GOAL OF THE EXERCISE:
For the word "hybrid", search the records and show each line in which it occurs.

DATA IN THIS EXERCISE:
--------------------------------
Pt₃Fe₃V₂ (space group Pmmm, no. 47), neutral vanadium on the iron site (site 1 of 3), 32 atoms per supercell, pure elements as reference | r2SCAN (remark: doubtful) | defect formation energy 0.39 eV
D88 pentatitanium trisilicide, carbon at the silicon position (C_{Si}), doped with 16.7% carbon | LDA (VWN) | near-Fermi-level density of states (DOS, window half-width ≈ 0.4 eV) 0.721 states/eV per atom
3R-CuLaO₂, phosphorus at the copper position (P_{Cu}), 1 out of 8 | PBEsol | substitution energy -0.75 eV
AlIn₇PAs₇ (space group Pmm2, no. 25), neutral phosphorus on the indium site (P_{In}) (site 4 of 7), 32 atoms per supercell, pure elements as reference | MS1 (remark: doubtful: it includes the strain energy of another functional's geometry) | defect formation energy 2.36 eV
SnRh₃ (100) surface (space group I4/mmm, no. 139), film 4.0 angstroms in thickness | WC | near-Fermi-level density of states (DOS, window half-width ≈ 0.2 eV) 1.635 states/eV per atom
LaKGeS₄ (space group P2₁, no. 4), neutral lanthanum vacancy (V_{La}), 28 atoms per supercell, pure elements as reference | PBEsol | defect formation energy 8.21 eV
Nb₂Te₃ (010) surface (space group P2₁/m, no. 11), film 8.9 angstroms in thickness | PBEsol | WF 4.60 eV
RbSO2H (space group C2/m), Ba substituting for Rb (5-fold site), 1 in 8 | vdW-DF-cx | total magnetization of the cell 1 μ_B | highest spin moment of any atom 0.527 μ_B
BiSbSeTe₂ (space group Cm, no. 8) | vdW-DF (remark: doubtful: the gap is so narrow that the bands may be inverted) | direction-averaged hole mass m_h (harmonic mean) 0.132 m_e
PbAgBr₃ (space group Pm, no. 6), neutral bromine vacancy (V_{Br}) (site 1 of 3), 35 atoms per supercell, pure elements as reference | LDA (remark: doubtful: it includes the strain energy of another functional's geometry) | defect formation energy 3.25 eV
Bi₂TbLi₃ (space group P3̄m1, no. 164) | MACE-MPA-0 (machine-learned potential) | V/N 22.7 Å³ per atom [experiment: volume 22.48 Å³/atom (200 K, diffraction)]
ordered PbSe₀.₆₂₅Te₀.₃₇₅ (space group R3̄m, no. 166), neutral tellurium on the lead site (Te_{Pb}) (site 3 of 4), 48-atom simulation cell | HSE06 | calculated maximum gap around the Fermi energy 0.545 eV | calculated HOMO-LUMO gap 0.545 eV
Cu₂LaSb₂Se₂O₄ (space group I4/mmm, no. 139), cobalt at the copper position (Co_{Cu}), 1 out of 8 | r2SCAN+rVV10 | substitution energy -0.08 eV
GaTi₆C (112̄0) surface (space group R3̄, no. 148), film 3.9 angstroms in thickness | LDA | near-Fermi-level density of states (DOS, window half-width ≈ 0.2 eV) 1.282 states/eV per atom
TiRh2Al8 (space group Immm), neutral Al vacancy (next to 7 Al, 3 Rh and 1 Ti), 33-atom cell, from the pure elements | r2SCAN+SOC (remark: doubtful: it includes the strain energy of another functional's geometry) | defect formation energy 2.27 eV
W₂VGe₃Si₃ (110) surface (space group I4mm, no. 107), film 9.1 angstroms in thickness | GAM | near-Fermi-level density of states (DOS, window half-width ≈ 0.2 eV) 0.708 states/eV per atom
AcHgO6I (space group P312), neutral Hg interstitial, 27-atom cell | r2SCAN | largest host-atom relaxation distance 0.255 Å
CdCaI₄ (space group C2/m, no. 12), two-dimensional structure, 2 monolayers | r2SCAN+D3(BJ) | ionization potential 6.87 eV
Co₂Ir (112̄0) surface (space group P6̄m2, no. 187), film 6.5 angstroms in thickness | PBEsol (remark: not the ground state) | total magnetic moment per atom 1.26 μB/atom
ScRhPtZn (space group F-43m) | r2SCAN | unit-cell edge length a 6.250 Å
La₆As₂SbBi₂P (space group C2/m, no. 12) | PBEsol | E_form -1.31 eV atom⁻¹
BiAu₄Pd₄ (100) surface (space group I4/mmm, no. 139), film 8.7 angstroms in thickness | v2-sregTM | near-Fermi-level density of states (DOS, window half-width ≈ 0.2 eV) 0.504 states/eV per atom
Al₃Pd₄Ti (space group R3̄m, no. 166), germanium at the aluminum position (Ge_{Al}) (site 1 of 2), 1 out of 12 | HSE06 | near-Fermi-level density of states (DOS, window half-width ≈ 0.4 eV) 0.356 states/eV per atom
Al₄Fe₅Si (110) surface (space group P4/mmm, no. 123), film 6.0 angstroms in thickness | vdW-DF2 (remark: doubtful: it includes the strain energy of another functional's geometry) | surface energy per unit area 1.65 J/m^2
Cu₄Pt₃ (112̄0) surface (space group R3m, no. 160), film 6.7 angstroms in thickness | vdW-DF (remark: doubtful: it includes the strain energy of another functional's geometry) | surface energy per unit area 1.84 J/m^2
Ag₄Lu (101) surface (space group I4/m, no. 87), film 10.5 angstroms in thickness | BEEF-vdW | calculated energy band gap 0.00 eV
Cu2ZnSnS4 (space group I-4), Sc substituting for Sn, 1 in 4 | LDA (remark: doubtful: it includes the strain energy of another functional's geometry) | substitution energy -2.70 eV
O'3-sodium nickel oxide (100) surface (space group C2/m, no. 12), film 5.0 angstroms in thickness | PBEsol | highest spin moment of any atom 0.617 μ_B
YCo2Si2 (space group I4/mmm), (100) surface, 5.7 Å film | vdW-DF3-opt2 | near-Fermi-level density of states (DOS, window half-width ≈ 0.2 eV) 0.894 states/eV per atom
Zn₂Pd₃O₈ (space group C2/m, no. 12), neutral zinc on the palladium site (Zn_{Pd}) (site 1 of 2), 26-atom simulation cell | HSE06 | calculated maximum gap around the Fermi energy 1.257 eV | calculated HOMO-LUMO gap 0.319 eV | total magnetization of the cell 2 μ_B | highest spin moment of any atom 0.593 μ_B
TiAl (space group P3m1) | r2SCAN | unit-cell edge length a 2.914 Å | c lattice constant 22.57 Å
ordered Ga₀.₄Al₀.₆P (space group C2, no. 5) | HSE06 | calculated maximum gap around the Fermi energy 2.296 eV | calculated HOMO-LUMO gap 2.296 eV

Calculated properties

formula  space group  case  experiment  functional  remark  result
In  I4/mmm  -1.5% biaxial strain in the (100) plane  unstrained In (I4/mmm): volume 26.02 Å³/atom (diffraction)  DFT (PBEsol)  -  volume 25.2 Å³ per atom
Sc$_3$Au$_2$Cu  No. 123  -  -  SevenNet-0 (machine-learned potential)  -  incompressibility 97 GPa
Hg$_2$Be$_3$S$_4$Se  No. 160  -  -  r2SCAN meta-GGA  without LO-TO splitting  maximum zone-center phonon frequency (no LO-TO splitting) 625 1/cm
MgLaAgAu  No. 160  -  -  DFT (PBEsol)  without LO-TO splitting  maximum zone-center phonon frequency (no LO-TO splitting) 242 1/cm
Cu7AgO4  C2/m  -  -  HSEsol  -  volume 13.8 Å³ per atom
Cs$_2$CoF$_6$  No. 225  -  volume 19.68 Å³/atom (diffraction)  r2SCAN meta-GGA  doubtful: the run may have ended in a false, metastable or unconverged electronic or spin state  volume 19.9 Å³ per atom
W$_3$N  No. 182  -  -  HSE06 hybrid DFT  -  ΔH$_f$ 0.02 eV/atom
ordered GaP$_{0.25}$As$_{0.25}$Sb$_{0.5}$  No. 160  3 GPa  -  DFT (PBEsol)  -  lowest zone-center optical phonon frequency (negative if imaginary) 36.39 1/cm
Zn$_2$InNO$_2$  No. 36  -  -  r2SCAN meta-GGA  -  ΔH$_f$ -1.09 eV/atom
CoNiCuAl2  P3m1  +1.5% shear strain between [0001] and [1-100]  -  vdW-DF-cx  -  N(E) within ~0.2 eV of E$_F$ 0.572 states/eV per atom; strain energy 0.438 meV per atom; shear component of the stress tensor 0.710 GPa
TiSiO4  Cmmm  -  -  vdW-DF3-opt1  -  directionally averaged hole effective mass (harmonic mean) 1.779 m₀; isotropic shear modulus μ (Hill approximation) 147.3 GPa; Young's modulus (Voigt–Reuss–Hill average) 370.9 GPa; Poisson's ratio (Hill) 0.259; aggregate compressional wave velocity V$_P$ 10.35 km/s
MgHfNi2  Fm-3m  -  -  r2SCAN meta-GGA  -  ΔH$_f$ -0.32 eV/atom
ScSbSeTe2  C2/m  -  -  HSE06+D3(BJ)  -  computed minimum direct energy gap 1.151 eV; directionally averaged hole effective mass (harmonic mean) 0.261 m₀
Ta2Cu  P21/m  -  -  PET-MAD-S 1.6 (machine-learned potential)  -  ΔH$_f$ 0.07 eV/atom
wurtzite GaN  P63mc  -  highest zone-centre phonon 692 cm⁻¹ (300 K, inelastic x-ray scattering)  DFT (PBEsol)  without LO-TO splitting  maximum zone-center phonon frequency (no LO-TO splitting) 677 1/cm
ordered Cd$_{0.75}$Zn$_{0.25}$S$_{0.75}$Te$_{0.25}$  No. 160  -  -  LC-ωPBE  without LO-TO splitting  maximum zone-center phonon frequency (no LO-TO splitting) 297 1/cm
zinc-blende ZnSe  -  -  thermal conductivity 0.19 W/(cm K) (298 K)  r2SCAN meta-GGA  -  average κ$_L$ at 300 K 20.43 W/(m·K); average κ$_L$ at 300 K (isotopically pure) 21.67 W/(m·K)
MnGaGe  No. 129  -  saturation moment per atom 0.553 μB (Cu2Sb type)  r2SCAN-L  -  magnetic moment 0.73 μ_B/atom
Hg$_2$BC$_2$  No. 139  -  -  MS-B86bl  -  N(E) within ~0.2 eV of E$_F$ 0.252 states/eV per atom
Sr2TiRuO6  I4/m  -  -  DFT (PBEsol)  -  volume 11.8 Å³ per atom
NiAl  P3m1  -  NiAl (Pm-3m): formation enthalpy -132.6 kJ/mol (solution calorimetry)  OFR2  -  ΔH$_f$ -0.26 eV/atom
MnTiF6  Fm-3m  +1% uniaxial strain along [111]  -  DFT (PBEsol)  -  volume 15.4 Å³ per atom
TaZrB4  P6/mmm  -  -  HSE06 hybrid DFT  -  computed band-gap energy 0.00 eV
LaInSe$_3$  No. 62  -  -  r2SCAN meta-GGA  -  ΔH$_f$ -1.49 eV/atom
MnPd2PtO6  Cmmm  +1.5% biaxial strain in the (001) plane  -  WC  -  N(E) within ~0.2 eV of E$_F$ 0.392 states/eV per atom; spin polarization near the Fermi level -32.87 %; largest single-site spin moment (m$_{max}$) 3.993 μB
TiCoPtCu  No. 216  -  -  HSE06 hybrid DFT  -  volume 13.0 Å³ per atom
ordered Mg$_{1.5}$Zn$_{0.5}$SiO$_4$  No. 8  ε_[001] = +2%, uniaxial  -  DFT (PBEsol)  -  computed band-gap energy 3.51 eV
Na2CdGeSe3S  Cm  -  -  HSE06 hybrid DFT  -  computed band-gap energy 2.43 eV
GaO  No. 186  -  -  WC  -  N(E) within ~0.2 eV of E$_F$ 0.354 states/eV per atom; average Fermi velocity 5.287 10⁵ m/s; ΔE relative to Immm 487.8 meV per atom
OsOBr2  Immm  -  -  HISS+SOC  -  N(E) within ~0.2 eV of E$_F$ 0.185 states/eV per atom; average Fermi velocity 9.678 10⁵ m/s
MgZn$_5$CdO$_7$  No. 8  -  -  r2SCAN meta-GGA  -  volume 12.3 Å³ per atom
SnPbSi2O8  Cmm2  -  -  DFT (PBEsol)  doubtful  ⟨ε$_∞$⟩ 4.912; isotropically averaged refractive index n(λ → ∞) 2.216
--------------------------------
OUTPUT FOR THIS EXERCISE:
W$_3$N  No. 182  -  -  HSE06 hybrid DFT  -  ΔH$_f$ 0.02 eV/atom
TaZrB4  P6/mmm  -  -  HSE06 hybrid DFT  -  computed band-gap energy 0.00 eV
TiCoPtCu  No. 216  -  -  HSE06 hybrid DFT  -  volume 13.0 Å³ per atom
Na2CdGeSe3S  Cm  -  -  HSE06 hybrid DFT  -  computed band-gap energy 2.43 eV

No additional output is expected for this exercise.